--- In FairfieldLife@yahoogroups.com, Vaj <vajradhatu@...> wrote:
> 
> On Nov 6, 2011, at 9:56 PM, "johnt" <johnlasher20002000@...> wrote:
> 
> > Then what is it saying. Be precise I value tradition in the sense that it 
> > preserves elements that are life supporting, it doesn't tell me how it 
> > works. That's what modern psychologists are only beginning to try and do 
> > do. Vedic masters were masters of what's now becoming NLP, however people 
> > just parroting what they heard doesn't show understanding. 
> 
> So how do you square the fact that Mahesh was not an actual student of SBS 
> and the fact that TM is a perversion of the purity of what Guru Dev taught? 
> How important could you value the Shank. tradition if you're supporting a 
> distortion and an nonlineal tradition? 
> 
> Or are you just ignoring it and "playing pretend"?

johnt didn't say anything about valuing "the Shank. tradition."
It's Vaj who's "playing pretend" (he means "pretending").
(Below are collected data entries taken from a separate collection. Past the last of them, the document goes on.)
With PBEsol, we obtain for the (10-10) surface plane of Cs5RbCl6 [#164] (4.2-Å-thick slab) a conduction band minimum below the vacuum level of 1.27 eV.
With PBE, we obtain for a (001) film of InTaO4 (t ≈ 8 Å, outermost O atoms replaced with Se) a conduction band minimum below the vacuum level of 5.44 eV.
With r2SCAN, we obtain for the (11-20) surface of SrZn2Sb2 [P-3m1] (4.5 Å film) a conduction band minimum below the vacuum level of 2.91 eV.
Calculations on the (100) surface of β-Ga2O3 [C2/m] (12.1 Å film) with PBE+D3 yield a conduction band minimum below the vacuum level of 5.05 eV. Measurements on it find an electron affinity of 4 eV (single crystal, (100) face, photoemission spectroscopy).
With PBEsol, we obtain for the (11-20) surface plane of ordered InP0.5Sb0.5 [#160] (6.6-Å-thick slab) a conduction band minimum below the vacuum level of 4.60 eV.
With PBEsol, we obtain for the (0001) surface plane of quartz-type GeO2 (7.6-Å-thick slab) a conduction band minimum below the vacuum level of 5.45 eV.
With RPBE, we obtain for the (110) surface plane of AlN [#216] (7.8-Å-thick slab) a conduction band minimum below the vacuum level of 3.02 eV. Experimentally, AlN (wurtzite, P63mc) has an electron affinity of 1.9 eV (298 K).
With PBEsol, we obtain for Se substituting for S (next to 1 Mo and 2 W) in a sheet of WMoS4 (1 in 24) (remark: doubtful) a conduction band minimum below the vacuum level of 3.99 eV.
Calculations on the (001) surface plane of Co2GeS2Se [#4] (11.1-Å-thick slab) with PBEsol yield a conduction band minimum below the vacuum level of 4.95 eV.
With rev-vdW-DF2, we obtain for a sheet of PbFBr [#129] (2 layers thick) a conduction band minimum below the vacuum level of 4.50 eV.
Calculations on the (11-20) surface plane of In2AlSb3 [#156] (4.5-Å-thick slab) with r2SCAN yield a conduction band minimum below the vacuum level of 3.69 eV.
Calculations on a sheet of 4H-SnS2 [#186] (4 layers thick) with PBE+D3 (remark: doubtful) yield a conduction band minimum below the vacuum level of 5.34 eV. As measured, SnS2 (P-3m1) has an electron affinity of 4.24 eV.
Calculations on the (100) surface plane of baddeleyite (ZrO2) (10.1-Å-thick slab) with r2SCAN yield a conduction band minimum below the vacuum level of 3.54 eV. Experimentally, ZrO2 (phase not stated) has an electron affinity of 2.4 eV.
Calculations on a sheet of BiSb5Se9 with PBEsol yield a conduction band minimum below the vacuum level of 4.94 eV.
Calculations on the (110) surface plane of YScN2 [#123] (7.0-Å-thick slab) with HSE06 yield a conduction band minimum below the vacuum level of 2.55 eV.
With PBE, we obtain for the (110) surface plane of ScCoTe [#216] (6.4-Å-thick slab) a conduction band minimum below the vacuum level of 3.52 eV.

In any case, as Vaj knows (or should know), MMY made a
sharp distinction between "the Shank. tradition"--i.e.,
the "official," orthodox tradition of the Shankaracharya
hierarchy, which he perceived to have become corrupted--
and what he believed to be the *real*, original knowledge
tradition of Adi Shankaracharya.

As to MMY not being "an actual student" of Guru Dev, there
are more ways of learning from a teacher than being an
officially designated student or disciple. And whether
what MMY taught was a "perversion of the purity" of Guru
Dev's teaching is a definitional issue. What MMY taught
was different in some respects from what Guru Dev taught,
but so were (and are) the people MMY taught. There's an
excellent case to be made that MMY's teaching was an
effective adaptation of the *core* of Guru Dev's
teaching for a global audience, as opposed to Guru Dev's
audience of devout Hindus.

>From another of Vaj's posts:

> We actually now know where the TM puja came from and what
> sources the puja was hobbled [sic--he means "cobbled"]
> together from. It's from a pundits poem that Mahesh was
> told to throw away.

Four lines thereof.

> There's nothing magical about it at all - unless you believe
> it is. But it does not come from a real lineal tradition,
> it's something Mahesh made up.

Whether it's "magical" is arguable. But if it isn't, it's
not because MMY added four lines praising Guru Dev.